◆ **What this task involves**: In the bug report about strcmp and the null character, what value does strcmp(@s1,@s2) return when both strings are set with collate utf8_unicode_ci?

◆ **Exercise text**:

Bug #77907 The null character '\0' is ignored by strcmp when collation is utf8_unicode_ci
Submitted: 2 Aug 2015 5:01 Modified: 27 Oct 2015 11:11
Reporter: Jaime Sicam Email Updates:
Status: Not a Bug Impact on me:
None 
Category:MySQL Server: Charsets Severity:S3 (Non-critical)
Version:5.1.76, 5.5.46, 5.6.26, 5.6.27 and 5.7.9 OS:Any
Assigned to: CPU Architecture:Any

[2 Aug 2015 5:01] Jaime Sicam
Description:
It seems like "\0" is ignored by strcmp when collation is utf8_unicode_ci. I also get the same result if collation is utf8_spanish_ci or utf8_roman_ci

How to repeat:
mysql> set @s1 = "ab";
Query OK, 0 rows affected (0.00 sec)

mysql> set @s2 = "a\0\0\0b";
Query OK, 0 rows affected (0.00 sec)

mysql> select strcmp(@s1,@s2);
+-----------------+
| strcmp(@s1,@s2) |
+-----------------+
|               1 |
+-----------------+
1 row in set (0.00 sec)

mysql> set @s1 = _utf8 'ab' collate utf8_general_ci;
Query OK, 0 rows affected (0.00 sec)

mysql> set @s2 = _utf8 'a\0\0\0b' collate utf8_general_ci;
Query OK, 0 rows affected (0.00 sec)

mysql> select strcmp(@s1,@s2);
+-----------------+
| strcmp(@s1,@s2) |
+-----------------+
|               1 |
+-----------------+
1 row in set (0.00 sec)

mysql> set @s1 = _utf8 'ab' collate utf8_unicode_ci;
Query OK, 0 rows affected (0.00 sec)

mysql> set @s2 = _utf8 'a\0\0\0b' collate utf8_unicode_ci;
Query OK, 0 rows affected (0.00 sec)

mysql> select strcmp(@s1,@s2);
+-----------------+
| strcmp(@s1,@s2) |
+-----------------+
|               0 |
+-----------------+
1 row in set (0.00 sec)
[3 Aug 2015 6:42] Umesh Shastry
Hello Jaime,

Thank you for the report.
Verified as described on 5.1.76, 5.5.46, 5.6.26, 5.6.27 and 5.7.9 builds.

Thanks,
Umesh
[5 Aug 2015 19:05] Sveta Smirnova
Further studies showed this is not a bug: according to http://dev.mysql.com/doc/refman/5.6/en/charset-unicode-sets.html "utf8_unicode_ci also supports contractions and ignorable characters.
utf8_general_ci is a legacy collation that does not support expansions,
contractions, or ignorable characters. It can make only one-to-one
comparisons between characters." and \0 is such ignorable character, specified at http://www.unicode.org/Public/UNIDATA/DerivedCoreProperties.txt
[27 Oct 2015 11:11] Erlend Dahl
Posted by developer:

[25 Oct 2015 23:31] Xing Z Zhang

Agree with Sveta Smirnova's comments. This is "by design". Control characters
like '\0' is ignorable in UCA, which is implemented in utf8_unicode_ci and
other collations.

◆ **Dataset records**:
Calculated properties

AlMe3 adsorbed on fluorinated bixbyite Y2O3(111), with 3.1 bridging F per nm² (molecular adsorption, coverage 0.52 nm⁻²) was studied in HSE06-D3//r²SCAN+rVV10 (remark: not checked against measurements; counts from the monomer, though the vapour can be largely dimers), where its adsorption energy (negative if bound) equals -2.71 eV.
Within r2SCAN, wurtzite AlN alloyed with Zn and Zr at 25% and 25% of the cation sites, respectively (unstressed, disorder represented by a single Al₂₄Zn₁₂Zr₁₂N₄₈ quasirandom cell) is found to have a static permittivity perpendicular to c (at fixed strain) of 11.19 and a static permittivity along c (at fixed strain) of 18.51.
An O atom (bonded to 1 Ga and 2 Zn; to 2 Ga and 2 Zn without the defect; 3.41 Å from the defect) at an O vacancy holding two H (charge +2; as one H on metal and a hydroxyl; the missing O was bonded to 1 In, 1 Ga and 2 Zn; nearest metals Ga at 1.8 Å, In at 2.1 Å, Zn at 2.4 Å, Zn at 2.5 Å and In at 3.5 Å) in a-InGaZnO₄ obtained at a quenching rate of 270 K ps⁻¹ was studied in r2SCAN (remark: such values missed their lab check; a learned potential made the glass), where its quadrupole coupling C_Q of ¹⁷O equals -4.37 MHz and its field-gradient asymmetry η equals 0.44.
Within PBE0-D3(BJ)//ωB97X-D3(BJ), the gas-phase dissociative ionization e⁻ + SnCl(NMe2) → Sn(NMe2)⁺ + Cl + 2 e⁻ (remark: not checked against measurements) is found to have a thermochemical threshold energy at 0 K of 10.46 eV.
the reaction Al(CH3CH(CH2)CH3)3* → Al(CH3CH(CH2)CH3)2* + CH3CH(CH2)CH3* on Al-terminated θ-CuAl2(001) precovered with 21.9 Cu per nm² (cell cross-section 1.83 nm^2) was studied in r²SCAN+rVV10//rev-vdW-DF2 (remark: the same calculation in rev-vdW-DF2 missed its lab check on clean surfaces' barriers; the layer has a lower arrangement that the search missed; the layer is metastable), where its activation barrier from the adsorbed reactant equals 0.19 eV and its energy of the transition state relative to the gas-phase reactant equals -2.66 eV.
CCCHCHCHO adsorbed on Cu(111) was studied in rev-vdW-DF2, where its shortest bond from adsorbate C to surface Cu equals 1.97 Å, its shortest bond from adsorbate O to surface Cu equals 2.00 Å, its longest C-C bond length within the adsorbate equals 1.41 Å, its longest C-H bond length within the adsorbate equals 1.11 Å and its C-O bond length within the adsorbate equals 1.27 Å.
Within RPBE ΔSCF on r²SCAN+rVV10 geometries, a Cl atom (bonded to Al and 2 Ru of the surface; one of 2 alike) of reacted GaCl3 (split into ClGa (on Ru) and 2 × Cl (on Al and Ru)) on clean RuAl(110) slab (surface coverage 1.00 nm⁻²) (remark: its lab check passed, but had no case like this; other products may be lower) is found to have a core-level Cl 2p3/2 binding energy (from the Fermi level, calibrated to one measured line) of 198.92 eV.
Within B3LYP-D4/C-PCM, the third intermediate in the aqueous cleavage of the Si-N bond of Si(NH2)(OH)2-N(SiH3)2 (a cluster model of silicon nitride) by acid hydrolysis with H3O⁺ (3 further explicit waters, etchant at 1 mol/L, associative path; at this point: adduct) is found to have a Si-N distance (bond to the leaving group) of 1.981 Å.
the aqueous cleavage of the Si-O bond of Si(CH3)(OCH3)(CH2OC(O)(C(CH3)(=CH2)))-OCH3 by OH⁻ (1 M etchant, 3 more waters treated explicitly, associative channel) was studied in ωB97M-V/SMD//B3LYP-D4 (remark: this method missed its lab check; the change with temperature is unreliable), where its Gibbs energy barrier at 80 °C (largest rise from the reactants or any minimum reached first) equals 66.1 kJ/mol and its log10 of the Eyring rate per bond in s⁻¹ (80 °C, 1 mol/L of etchant) equals 3.1.
A Ge_B center in zinc-blende BP (defect charge +1, concentration 1e20 cm⁻³, carrier-phonon scattering not included) was studied in r²SCAN + T-matrix and Boltzmann transport (remark: this method missed its lab check on dopants that give free carriers), where its mean phonon-defect scattering rate from the force-constant change alone (1.5 THz) equals 0.010 ns⁻¹, its mean phonon-defect scattering rate from the force-constant change alone (2 THz) equals 0.032 ns⁻¹, its mean phonon-defect scattering rate from the force-constant change alone (3 THz) equals 0.18 ns⁻¹, its mean phonon-defect scattering rate from the force-constant change alone (4 THz) equals 0.69 ns⁻¹, its mean phonon-defect scattering rate from the force-constant change alone (6 THz) equals 7.5 ns⁻¹ and its mean phonon-defect scattering rate from the force-constant change alone (8 THz) equals 55 ns⁻¹.
Within transition-state theory on HSE06-D3(BJ)//r²SCAN+rVV10 with a ωB97M-V cluster correction, the etch step (*Si)(*SiH)2SiH + HF(g) → (*Si)(*SiH)SiHF + *SiH2 (HF breaking the Si-Si chain bond) on (110) surface of silicon with every outermost atom terminated by a single hydrogen atom (supercell cross-section 1.25 nm²) (remark: r2SCAN+rVV10 missed its lab check on barriers) is found to have a log10 of the rate of crossing the barrier in s⁻¹ (from the gas at 1 Torr, per free site, 25 °C) of -28.7, a log10 of the rate of crossing the barrier in s⁻¹ (from the gas at 1 Torr, per free site, 250 °C) of -14.9, a log10 of the rate of crossing the barrier in s⁻¹ (from the gas at 1 Torr, per free site, 600 °C) of -7.4 and a log10 of the rate constant of crossing the barrier in s⁻¹ (from the adsorbed state, 25 °C) of -21.7.
the gas-phase dissociative ionization e⁻ + ReO2Me → Re(O)Me + O⁺ + 2 e⁻ was studied in PBE0-D3(BJ)//ωB97X-D3(BJ) (remark: not checked against measurements), where its thermochemical threshold energy at 0 K equals 20.55 eV.
Within rev-vdW-DF2, the reaction Ru(CH2CHCHCH2)(PhEt)* + O* → Ru(CH2CHCHCH2)* + cyclo[C(CH2CH3)CH(O)CHCHCHCH]* on Ru(10-11) (PhEt: ethylbenzene) (remark: this method puts whole depositions too far uphill) is found to have a reaction energy (each species adsorbed separately) of 0.92 eV.
An O atom (bonded to 1 Al at 1.70 Å and 1 Hf at 1.90 Å with an angle of 148°; 5.2 Å from the defect's centre; 0.6 Å into the amorphous Al2O3 from the interface) at interstitial H (charge -1; 0.1 Å into the amorphous HfO2 from the interface) in a stack of amorphous HfO2 on amorphous Al2O3 was studied in PBEsol ΔSCF on HSE06 geometries (remark: atoms' shifts narrowly missed their lab check; one small model of the interface; includes a wider rearrangement of the stack; the band offset between the layers probably has the wrong sign), where its core-level O 1s binding-energy shift (relative to the mean line inside the amorphous HfO2 without the defect) equals 0.02 eV, its initial-state part of the O 1s shift (relative to the mean line inside the amorphous HfO2 without the defect) equals -0.49 eV and its final-state (screening) part of the O 1s shift (relative to the mean line inside the amorphous HfO2 without the defect) equals 0.51 eV.
Within PBEsol + Landauer transport, the bcc Mo(001) / Al-terminated CsCl-type NiAl(001) junction (from bottom to top, interface supercell of 4:5 surface cells, strain no more than 0.8%, close-packed rows 27° off those of the crystal before) (remark: the same calculation in r2SCAN missed its lab check on sharp joins of pure metals; an idealized interface) is found to have a specific resistance of 1.82 fΩ m², a mean electron reflection probability (incident from the lower Mo) of 70.7 %, a mean electron reflection probability (incident from the upper NiAl) of 63.3 % and a Landauer conductance per area of 0.3690 ×10¹⁵ S/m².
gaseous SnCl2(NH3) (name: amminedichlorotin) was studied in binary-encounter-Bethe (BEB) theory on Hartree-Fock orbitals with an ωB97M-V threshold (remark: not checked against measurements), where its electron-impact ionization rate coefficient (Maxwellian electrons, kT = 2 eV) equals 4.7e-16 m³/s, its electron-impact ionization rate coefficient (Maxwellian electrons, kT = 3 eV) equals 3.6e-15 m³/s, its electron-impact ionization rate coefficient (Maxwellian electrons, kT = 5 eV) equals 2.2e-14 m³/s and its electron-impact ionization rate coefficient (Maxwellian electrons, kT = 10 eV) equals 1e-13 m³/s.
CuCl + N₂H₄ → Cu(NH₂)₂Cl (gas phase, oxidative addition) was studied in r²SCAN-D4//ωB97X-D3(BJ) (remark: the same calculation in ωB97M-V missed its lab check on activation energies; spin-contaminated), where its activation enthalpy at 298 K (from separated reactants, singlet path) equals -76.6 kJ/mol.
Within RPBE//rev-vdW-DF2, CH₂CH(C)O(a) → CHCH(C)O(a) + H(a) on the Mo(111) facet is found to have an activation barrier from the adsorbed reactant of 0.66 eV.
a free-standing (110) film of 3 cation layers cut from tetragonal (P42/nmc) ZrO2 (indexed on a 3.6 × 3.6 × 5.2 Å cell, bare) was studied in one-shot HSE06 on r²SCAN+rVV10 orbitals and geometries (remark: not checked against measurements), where its energy of the crystal that it was cut from relative to the bulk monoclinic (P21/c) phase equals 96.6 meV per cation.
Within binary-encounter-Bethe (BEB) theory on Hartree-Fock orbitals with an ωB97M-V threshold, gaseous V(CF3)Cl3 (name: trichloro(trifluoromethyl)vanadium) (remark: not checked against measurements; Hartree-Fock's electronic state may differ from DFT's) is found to have a total electron-impact ionization cross section at 10 eV of 0.00832 Å², a total electron-impact ionization cross section at 12 eV of 0.145 Å², a total electron-impact ionization cross section at 15 eV of 0.893 Å², a total electron-impact ionization cross section at 20 eV of 3.79 Å², a total electron-impact ionization cross section at 30 eV of 8.53 Å² and a total electron-impact ionization cross section at 50 eV of 13.2 Å².
Within RPBE on rescaled rev-vdW-DF2 geometries, Al in place of one Si atom 4.4 Å below the Si-terminated tetragonal MoSi2(112) surface (remark: the same calculation in rev-vdW-DF2 missed its lab check on pure metals) is found to have a substitution energy (Al taken from solid Al, Si returned to solid Si) of 0.18 eV.
Within rev-vdW-DF2//r²SCAN+rVV10, the reaction Ru(chd)(CO)2* + H2 → RuH(CO)2(chd·H)* (and then RuC8H10O2 leaves to the gas) on methylated amorphous SiO2 (a model of SiOCH), with 2.8 Si-CH3 and 1.4 OH per nm², carrying the product of Ru(chd)(CO)3 → Ru(chd)(CO)2* + CO (simulation cell cross-section 1.45 nm²) (remark: not checked against measurements; one patch of a glass that a learned potential made; the slab may have a lower form) is found to have an activation barrier (from the adsorbed state) of 0.37 eV, a transition-state energy (relative to the separated reactants) of 0.28 eV, a largest barrier from a minimum on the path itself of 0.62 eV, a reaction energy (from the separated reactants to the adsorbed products) of -0.50 eV, a reaction energy (from the separated reactants to the separated products) of 0.11 eV and a desorption energy of the gaseous product of 0.60 eV.
Within r2SCAN, the Al_Ga-Hᵢ associate in GaN (charge +1, Cs symmetry, atom: the defect's Al, with 4 N and 1 H as neighbours) is found to have a single-atom (Einstein) wavenumber (stiffest axis, with all other atoms held) of 481 cm-1, a single-atom (Einstein) wavenumber (middle axis, with all other atoms held) of 477 cm-1 and a single-atom (Einstein) wavenumber (softest axis, with all other atoms held) of 463 cm-1.
Within RPBE, AlB₂ (P6/mmm) (remark: not checked against measurements) is found to have a Fermi surface area summed over both spins of 34.0 Å⁻², a mean Fermi velocity of 15.0 ×10⁵ m/s and a density of states at the Fermi level of 0.129 states/(eV atom).
Within rev-vdW-DF2 on r²SCAN+rVV10 geometries, one HCl molecule in BPSG oxide with atomic ratios B/Si = 3/14 and P/Si = 2/14 (simulation cell Si₂₈B₆P₄O₇₅) (guest in the most stable position of one cell, its centre 2.84 Å from the nearest atom of the empty glass, nearest guest–host pair H–O at 1.65 Å) (remark: not checked against measurements; the glass is a bond-switching model; for the intact gas, which may also react with the glass) is found to have a solution energy (from the free gas, negative if bound) of -0.43 eV.
Within HSE06-D3(BJ)//r²SCAN+rVV10, the reaction AlH3* → Al vacancy + AlH3(g) at a top Al atom (originally bonded to 3 O and 3 F) on fluorinated α-phase Al₂O₃(0001) with 15.3 F per square nanometre (1.37 nm^2 surface supercell) (remark: not checked against measurements) is found to have a desorption energy of the etch product of 3.64 eV.
Within transition-state theory on optB88-vdW//r²SCAN+rVV10, tetrakis(dimethylamido)molybdenum adsorbed on a full inhibitor layer of butanethiol (bound by BuSH → C4H9* + S* + ½ H2; 2.7 per nm²), less one molecule per cell, on bare W(110) surface (simulation cell cross-section 1.48 nm²) (remark: not checked against measurements; it binds more strongly between the inhibitors; its electronic state is in doubt; rates may be too high at low temperature; with estimated vibrations) is found to have a Arrhenius activation energy of molecular desorption (250 °C) of 1.28 eV, a log10 of the rate constant of molecular desorption in s⁻¹ (150 °C) of 3.4, a log10 of the rate constant of molecular desorption in s⁻¹ (250 °C) of 6.3 and a log10 of the rate constant of molecular desorption in s⁻¹ (350 °C) of 8.3.
Within HSE06, In vacancy with 2 added H atoms near the amorphous Al₂O₃/amorphous In₃GaZn₂O₈ interface (2.3 Å deep in a-In₃GaZn₂O₈, measured from interface 1) (remark: one site in one model; this method missed its lab check) is found to have an isotropic O-17 hyperfine coupling of the atom with the most spin (charge state +2) of -46.0 MHz.
Within r²SCAN + Boltzmann transport with a constant mean free path, Ta2Se3 (P21/m) (r2SCAN structure, axes b < a < c) (remark: this method missed its lab check; the bands' parts of the mean Hall coefficient nearly cancel, so unequal scattering could change even its sign; so anisotropic that a polycrystal's value can lie far from the mean) is found to have an apparent carrier density from the size of the mean Hall coefficient at 295 K of 1.72 ×10²² cm⁻³ and a Hall mobility at 295 K per nm of mean free path of 0.954 cm²/(V s).
gaseous Ni(C2H4)(CO)3 (name: tricarbonyl(ethylene)nickel) was studied in binary-encounter-Bethe (BEB) theory on Hartree-Fock orbitals with an ωB97M-V threshold (remark: not checked against measurements; its ionization threshold is unsure; Hartree-Fock's electronic state may differ from DFT's), where its peak total electron-impact ionization cross section equals 15.2 Å² and its electron energy at the peak of the ionization cross section equals 102 eV.
Within r²SCAN+rVV10, polar o-ZrO₂ co-doped on the cation sublattice with In (3.12%) and Ta (3.12%) (unstressed, disorder represented by a single Zr₃₀InTaO₆₄ quasirandom cell) is found to have a volume per cation site of 33.85 Å³ and a mean polar displacement of the anions from their fluorite sites of 0.287 Å.
The etch step *TaBr3 + *Br → TaBr4(g) (the Ta is an adatom, and takes Br from the terrace) on Br-covered Ta(110) (3.3 Br atoms per nm² on the terrace) (1.23 nm^2 surface supercell) was studied in rev-vdW-DF2//r²SCAN+rVV10 (remark: not checked against measurements; a lower path may exist; a structure isn't fully relaxed; its electronic state is in doubt; the saddle may be that of another motion), where its activation barrier equals 0.64 eV and its reverse barrier (from the adsorbed products) equals 0.11 eV.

◆ **Solution to this exercise**: 0